Top court debates Exxon Valdez damages
Environmental
Nearly 19 years after the Exxon Valdez oil spill fouled Alaska's Prince William Sound, the Supreme Court debated Wednesday how much money the company responsible for the disaster should pay in punitive damages.
A jury in Alaska said $5 billion. An appeals court said $2.5 billion. And Exxon's answer Wednesday was nothing at all, because the company said it already had paid plenty.
Justices explored just about every possible alternative through intense questioning during 1 ½ hours of arguments before a packed courtroom. By the end, it seemed several held the view that the company could be found liable for punitive damages, but perhaps not as much as even the appeals court had found.
There were several unusual aspects to Wednesday's arguments in a case that has bounced through the legal system for 14 years.
Justice Samuel Alito is recused because of his Exxon stockholdings, so even a 4-to-4 tie on the court would affirm the lower court's decisions that punitive damages are owed to nearly 33,000 fishermen, native Alaskans, businessmen and others consolidated into the single suit against Exxon.
And, as Justice David Souter noted, the court for a decade has struggled with determining whether punitive damages awarded by state courts were excessive. Now, he suggested, it is the Supreme Court's turn to "come up with a number."
Exxon has acknowledged that the captain of the Exxon Valdez, Joseph Hazelwood, was drunk at the time of the March 24, 1989, accident, and the corporation has paid about $3.4 billion in fines, compensation and cleanup costs.
Maritime law has shielded ship owners from being punished for damage caused by their vessels. This made sense during the era of sailing ships, Souter said. "In those days, when a ship put to sea, the ship was sort of a floating world by itself," he said.
Walter Dellinger, representing Exxon, cited this principle of maritime law and urged the court to throw out the entire punitive verdict. He cited the case of the Amiable Nancy in 1818 as having a historic precedent shielding ship owners.

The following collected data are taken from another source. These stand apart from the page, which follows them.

Properties predicted by machine learning for known or invented materials (not calculations).

Task: estimate the ML-HSE06 + SOC result for an Al₀.₆₈₇₅Ga₀.₃₁₂₅As₀.₂₅P₀.₆₂₅Sb₀.₁₂₅/AlAsP (P content 50%) heterostructure, strained to GaAs (001) (remark: this method failed a lab check).
Answer: conduction band offset (AlAs₀.₅P₀.₅ relative to Al₀.₆₈₇₅Ga₀.₃₁₂₅As₀.₂₅P₀.₆₂₅Sb₀.₁₂₅) -0.15 eV

Q: What does ML-r2SCAN+rVV10 give for Ca₃Ti₂O₇ (100) (Cmc2₁)/ZnGeP₂ (110) (I4̄2d) (remark: this method failed a lab check)?
A: The work of separation W_sep is 0.97 J/m2.

Task: estimate the ML-r²SCAN result for a-Al-Si-La-O-N (cation ratio Al:Si:La = 42:33:25, N/(N+O) = 0.11) (remark: a learned potential made the glass).
Answer: per-atom formation energy -3.01 eV per atom

Task: estimate the ML-r2SCAN+D3 result for a-Ge–Te–Se (57 at.% Ge, 36 at.% Te and 7 at.% Se) (remark: a learned potential made the glass).
Answer: predicted band gap excluding tail states 1.05 eV

Q: What does ML-r2SCAN+rVV10 with HSE06 band edges give for the point defect Zn_Te in orthorhombic CdZnTe₂ (Pmn2₁, no. 31) (remark: further charges may be stable)?
A: The (+1/0) defect level above the top of the valence band is 0.75 eV.

Task: estimate the ML-r2SCAN+rVV10 result for a-Zr₀.₆₁Nb₀.₂₅Hf₀.₁₄Ox (remark: a learned potential made the glass).
Answer: mass per unit volume 5.85 g/cm^3

Q: What does ML-r²SCAN give for W2GeC (P63/mmc) (remark: without LO-TO splitting)?
A: The highest optical phonon frequency at Γ is 671 1/cm.

Q: What does ML-r2SCAN+rVV10 give for amorphous Al79Sr18Si3 oxide (remark: a learned potential made the glass)?
A: The mass per unit volume is 3.32 g/cm^3.

Task: estimate the ML-r²SCAN result for Nb₃Te/GaN (0001̄).
Answer: interface energy E_int 0.57 J/m2

Q: What does ML-r2SCAN+rVV10 with HSE06 band edges give for a film of Sb (0001) (R3̄m) on InGaO₃ (0001) (P6₃/mmc) (remark: this method failed a lab check)?
A: The ΦBn is -0.10 eV.

Q: What does ML-HSE06 give for triclinic TlK₂PCl₆ (P1̄, no. 2)?
A: The predicted band gap is 2.46 eV.

Task: estimate the ML model of a learned potential result for a-Si₀.₆₉Y₀.₂₂Al₀.₀₉Ox.
Answer: density (d) 2.89 g/cm^3

Q: What does ML-r²SCAN give for Re and Co on each other's sites in hexagonal Co₃Re (P6₃/mmc, no. 194) (charge: 0)?
A: The antisite pair formation energy (nearby sites) is 0.80 eV.

Task: estimate the ML-r2SCAN with HSE06 band edges result for LaCu₂/GaP (001) (remark: this method failed a lab check).
Answer: ΦBn 0.88 eV

Task: estimate the ML-r²SCAN result for a (011̄2)-oriented rhombohedral Al₂MnLi₂ surface (R3̄m, no. 166).
Answer: work function Φ 3.19 eV

Task: estimate the ML-r²SCAN result for tetragonal Au₉Cu₆Co₅U (P4/nmm, no. 129).
Answer: bulk modulus B0 152 GPa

But his argument quickly ran aground. "It's rather, I think, an exaggeration to call it a long line of settled decisions in maritime law," Justice Ruth Bader Ginsburg said.
As a fallback, Dellinger argued that the $2.5 billion verdict was too high. He cited several federal laws that, for example, fine those who pollute the environment. Typically, these legal fines may total millions of dollars but not billions, he said.